Z39.50 International Next Generation (ZING) is an initiative to modernize Z39.50 for the Web environment. Two emerging standards, SRW and SRU, allow Z39.50-like queries and responses to be exchanged using common Internet protocols (http://www.loc.gov/z3950/agency/zing/).

Metadata principle 3. Good metadata uses authority control and content standards such as controlled vocabularies that are in line with user expectations to describe the content of objects and collocate related objects.

Attributes of distributed objects should be expressed according to standard controlled vocabularies when possible. These include, but are not limited to, personal names, corporate names, place names, subjects, and genre headings. Classification schemes, a form of controlled vocabulary that groups related resources into a hierarchical structure, can be useful in providing online subject access.

_Problem set_
(A) List the kinds of attributes that the metadata extract names as ones to be expressed with standard controlled vocabularies when possible.
(B) According to the metadata extract, what type of structure do classification schemes use to group related resources?

_Supplied material_
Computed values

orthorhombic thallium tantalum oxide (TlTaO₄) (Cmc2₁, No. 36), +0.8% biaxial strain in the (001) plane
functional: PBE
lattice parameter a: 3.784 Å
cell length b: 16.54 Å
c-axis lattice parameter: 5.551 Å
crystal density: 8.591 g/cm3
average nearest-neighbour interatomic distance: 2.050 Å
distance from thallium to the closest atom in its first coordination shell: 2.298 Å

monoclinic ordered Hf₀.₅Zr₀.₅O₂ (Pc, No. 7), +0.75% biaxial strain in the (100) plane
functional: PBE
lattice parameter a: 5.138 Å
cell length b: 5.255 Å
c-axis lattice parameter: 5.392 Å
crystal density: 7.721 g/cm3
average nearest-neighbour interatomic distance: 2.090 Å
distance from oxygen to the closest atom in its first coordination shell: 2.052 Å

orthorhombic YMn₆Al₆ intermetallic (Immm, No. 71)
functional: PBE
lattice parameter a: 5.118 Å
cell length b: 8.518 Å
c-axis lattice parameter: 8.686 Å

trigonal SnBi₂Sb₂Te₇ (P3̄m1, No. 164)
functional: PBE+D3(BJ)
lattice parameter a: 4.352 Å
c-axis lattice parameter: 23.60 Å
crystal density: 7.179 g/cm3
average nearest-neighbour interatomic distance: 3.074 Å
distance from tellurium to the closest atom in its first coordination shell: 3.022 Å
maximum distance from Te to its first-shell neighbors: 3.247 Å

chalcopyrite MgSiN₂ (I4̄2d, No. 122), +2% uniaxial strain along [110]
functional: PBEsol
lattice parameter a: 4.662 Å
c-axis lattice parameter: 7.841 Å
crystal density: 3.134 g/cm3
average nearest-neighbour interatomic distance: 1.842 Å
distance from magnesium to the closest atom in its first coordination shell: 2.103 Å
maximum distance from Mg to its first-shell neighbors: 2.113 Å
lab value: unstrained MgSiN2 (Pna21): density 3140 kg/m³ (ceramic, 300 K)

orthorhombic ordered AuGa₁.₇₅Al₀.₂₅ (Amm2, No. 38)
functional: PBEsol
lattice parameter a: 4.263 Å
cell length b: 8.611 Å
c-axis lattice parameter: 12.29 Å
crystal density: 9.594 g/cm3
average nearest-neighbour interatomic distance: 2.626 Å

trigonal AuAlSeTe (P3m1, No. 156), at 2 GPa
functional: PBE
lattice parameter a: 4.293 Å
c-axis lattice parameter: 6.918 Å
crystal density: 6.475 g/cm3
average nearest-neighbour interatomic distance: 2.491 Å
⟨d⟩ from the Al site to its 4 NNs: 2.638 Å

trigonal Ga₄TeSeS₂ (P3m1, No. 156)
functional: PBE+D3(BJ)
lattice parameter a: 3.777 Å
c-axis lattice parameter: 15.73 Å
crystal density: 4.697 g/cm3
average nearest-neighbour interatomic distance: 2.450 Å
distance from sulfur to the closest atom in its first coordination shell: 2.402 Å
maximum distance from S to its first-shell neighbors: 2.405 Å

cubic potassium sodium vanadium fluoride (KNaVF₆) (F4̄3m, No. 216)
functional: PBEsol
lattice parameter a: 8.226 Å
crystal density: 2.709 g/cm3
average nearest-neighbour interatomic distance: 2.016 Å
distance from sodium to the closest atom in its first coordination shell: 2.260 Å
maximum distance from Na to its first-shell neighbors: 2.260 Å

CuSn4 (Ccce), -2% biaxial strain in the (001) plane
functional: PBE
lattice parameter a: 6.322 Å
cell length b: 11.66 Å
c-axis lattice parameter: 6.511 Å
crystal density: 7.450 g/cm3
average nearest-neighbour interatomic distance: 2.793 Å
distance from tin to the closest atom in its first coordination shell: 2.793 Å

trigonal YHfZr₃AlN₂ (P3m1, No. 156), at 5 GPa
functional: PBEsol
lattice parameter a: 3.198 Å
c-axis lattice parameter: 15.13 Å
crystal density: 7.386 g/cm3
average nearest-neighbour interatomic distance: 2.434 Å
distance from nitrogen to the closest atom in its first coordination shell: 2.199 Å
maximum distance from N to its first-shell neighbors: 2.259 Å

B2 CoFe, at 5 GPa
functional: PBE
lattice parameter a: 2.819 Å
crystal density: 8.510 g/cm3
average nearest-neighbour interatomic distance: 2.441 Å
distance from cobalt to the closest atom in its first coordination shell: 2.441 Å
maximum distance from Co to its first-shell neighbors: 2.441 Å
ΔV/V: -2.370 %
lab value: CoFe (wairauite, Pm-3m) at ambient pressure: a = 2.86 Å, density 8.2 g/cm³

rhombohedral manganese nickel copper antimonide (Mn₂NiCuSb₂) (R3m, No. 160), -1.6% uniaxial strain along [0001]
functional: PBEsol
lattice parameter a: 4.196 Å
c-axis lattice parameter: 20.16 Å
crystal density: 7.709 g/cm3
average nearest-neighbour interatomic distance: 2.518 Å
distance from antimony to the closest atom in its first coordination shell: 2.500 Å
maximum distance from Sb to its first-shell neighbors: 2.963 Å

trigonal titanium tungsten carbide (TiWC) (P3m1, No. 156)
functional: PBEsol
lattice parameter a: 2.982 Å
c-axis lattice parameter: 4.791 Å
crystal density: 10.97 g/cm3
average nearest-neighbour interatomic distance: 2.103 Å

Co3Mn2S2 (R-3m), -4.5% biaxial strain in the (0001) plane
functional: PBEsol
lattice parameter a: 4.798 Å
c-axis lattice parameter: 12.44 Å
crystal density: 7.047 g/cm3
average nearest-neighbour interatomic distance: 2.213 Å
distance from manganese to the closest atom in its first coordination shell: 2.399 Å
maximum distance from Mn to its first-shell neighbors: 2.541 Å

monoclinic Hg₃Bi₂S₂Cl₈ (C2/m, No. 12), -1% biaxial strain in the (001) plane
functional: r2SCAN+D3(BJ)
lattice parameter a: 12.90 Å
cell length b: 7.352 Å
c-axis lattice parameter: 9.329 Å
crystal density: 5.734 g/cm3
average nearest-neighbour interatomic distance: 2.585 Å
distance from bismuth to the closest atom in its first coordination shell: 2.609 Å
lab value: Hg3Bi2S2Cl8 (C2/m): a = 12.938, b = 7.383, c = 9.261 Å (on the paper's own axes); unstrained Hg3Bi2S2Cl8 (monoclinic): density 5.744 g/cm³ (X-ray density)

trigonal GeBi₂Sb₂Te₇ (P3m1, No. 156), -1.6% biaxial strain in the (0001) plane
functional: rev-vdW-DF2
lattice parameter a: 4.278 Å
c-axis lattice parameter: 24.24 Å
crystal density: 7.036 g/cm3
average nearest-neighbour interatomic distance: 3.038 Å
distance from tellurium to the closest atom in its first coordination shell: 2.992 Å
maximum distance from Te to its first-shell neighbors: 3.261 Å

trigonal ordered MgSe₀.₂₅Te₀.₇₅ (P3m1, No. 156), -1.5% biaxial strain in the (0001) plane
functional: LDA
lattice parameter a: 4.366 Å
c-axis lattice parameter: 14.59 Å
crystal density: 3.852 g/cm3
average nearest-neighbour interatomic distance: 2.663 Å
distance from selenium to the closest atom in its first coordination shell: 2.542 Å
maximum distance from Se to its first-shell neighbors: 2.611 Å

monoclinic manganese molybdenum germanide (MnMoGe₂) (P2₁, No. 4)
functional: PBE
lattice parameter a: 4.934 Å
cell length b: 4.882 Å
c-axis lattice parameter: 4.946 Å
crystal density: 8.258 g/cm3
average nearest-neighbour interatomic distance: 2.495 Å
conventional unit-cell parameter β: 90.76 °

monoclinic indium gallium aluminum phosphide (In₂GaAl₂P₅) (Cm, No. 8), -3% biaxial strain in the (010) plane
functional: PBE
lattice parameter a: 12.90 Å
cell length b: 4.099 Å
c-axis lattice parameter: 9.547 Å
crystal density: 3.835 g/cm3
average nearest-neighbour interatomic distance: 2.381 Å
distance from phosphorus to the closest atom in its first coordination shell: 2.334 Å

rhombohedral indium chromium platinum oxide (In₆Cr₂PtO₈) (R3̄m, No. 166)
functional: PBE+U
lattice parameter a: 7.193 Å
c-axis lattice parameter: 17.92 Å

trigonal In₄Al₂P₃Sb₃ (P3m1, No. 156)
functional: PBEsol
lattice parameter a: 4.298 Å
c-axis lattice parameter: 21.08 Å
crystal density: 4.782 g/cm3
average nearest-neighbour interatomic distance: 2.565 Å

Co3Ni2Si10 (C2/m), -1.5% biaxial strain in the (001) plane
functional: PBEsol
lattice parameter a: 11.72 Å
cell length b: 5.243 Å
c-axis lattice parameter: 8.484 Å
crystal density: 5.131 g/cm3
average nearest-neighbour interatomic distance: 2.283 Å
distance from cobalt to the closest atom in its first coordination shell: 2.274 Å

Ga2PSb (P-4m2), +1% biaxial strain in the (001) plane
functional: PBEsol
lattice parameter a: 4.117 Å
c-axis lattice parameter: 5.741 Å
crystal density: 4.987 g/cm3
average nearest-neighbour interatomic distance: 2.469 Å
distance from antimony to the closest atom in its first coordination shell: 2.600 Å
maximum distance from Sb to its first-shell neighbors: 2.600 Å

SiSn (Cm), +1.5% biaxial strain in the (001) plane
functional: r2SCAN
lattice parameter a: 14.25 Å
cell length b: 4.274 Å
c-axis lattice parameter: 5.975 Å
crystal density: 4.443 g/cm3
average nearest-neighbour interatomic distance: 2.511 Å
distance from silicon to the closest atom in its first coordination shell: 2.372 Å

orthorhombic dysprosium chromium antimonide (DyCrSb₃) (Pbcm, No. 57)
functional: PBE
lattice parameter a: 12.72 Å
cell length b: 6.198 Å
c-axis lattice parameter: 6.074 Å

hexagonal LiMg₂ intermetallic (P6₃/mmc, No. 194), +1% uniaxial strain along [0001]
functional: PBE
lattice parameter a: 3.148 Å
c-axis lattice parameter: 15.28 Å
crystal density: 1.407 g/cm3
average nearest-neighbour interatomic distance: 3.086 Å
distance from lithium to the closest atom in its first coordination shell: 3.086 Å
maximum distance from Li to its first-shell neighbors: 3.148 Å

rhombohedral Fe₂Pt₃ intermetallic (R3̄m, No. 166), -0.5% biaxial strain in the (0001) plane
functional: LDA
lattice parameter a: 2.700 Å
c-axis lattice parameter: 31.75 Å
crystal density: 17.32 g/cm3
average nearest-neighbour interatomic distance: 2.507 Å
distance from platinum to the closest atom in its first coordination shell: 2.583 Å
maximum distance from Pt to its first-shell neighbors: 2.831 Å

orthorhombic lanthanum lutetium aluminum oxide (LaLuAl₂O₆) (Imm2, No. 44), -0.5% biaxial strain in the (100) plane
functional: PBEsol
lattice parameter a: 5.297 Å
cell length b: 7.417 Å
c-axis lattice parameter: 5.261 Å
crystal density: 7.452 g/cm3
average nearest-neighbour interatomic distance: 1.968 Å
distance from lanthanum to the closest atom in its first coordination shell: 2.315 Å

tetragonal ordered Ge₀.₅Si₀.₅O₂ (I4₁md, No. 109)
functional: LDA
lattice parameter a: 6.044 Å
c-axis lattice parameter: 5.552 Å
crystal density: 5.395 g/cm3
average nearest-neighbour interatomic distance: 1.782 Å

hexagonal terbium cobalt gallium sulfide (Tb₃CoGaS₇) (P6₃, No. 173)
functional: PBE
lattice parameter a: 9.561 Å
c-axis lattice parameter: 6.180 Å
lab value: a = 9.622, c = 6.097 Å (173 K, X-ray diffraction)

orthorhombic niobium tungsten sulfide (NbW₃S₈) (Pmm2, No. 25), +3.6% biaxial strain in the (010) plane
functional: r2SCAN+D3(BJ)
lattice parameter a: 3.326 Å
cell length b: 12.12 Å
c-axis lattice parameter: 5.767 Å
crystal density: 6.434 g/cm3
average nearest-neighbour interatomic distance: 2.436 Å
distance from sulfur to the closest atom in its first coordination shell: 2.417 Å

_Task answers_
(A)
- Personal names
- Corporate names
- Place names
- Subjects
- Genre headings

(B) A hierarchical structure.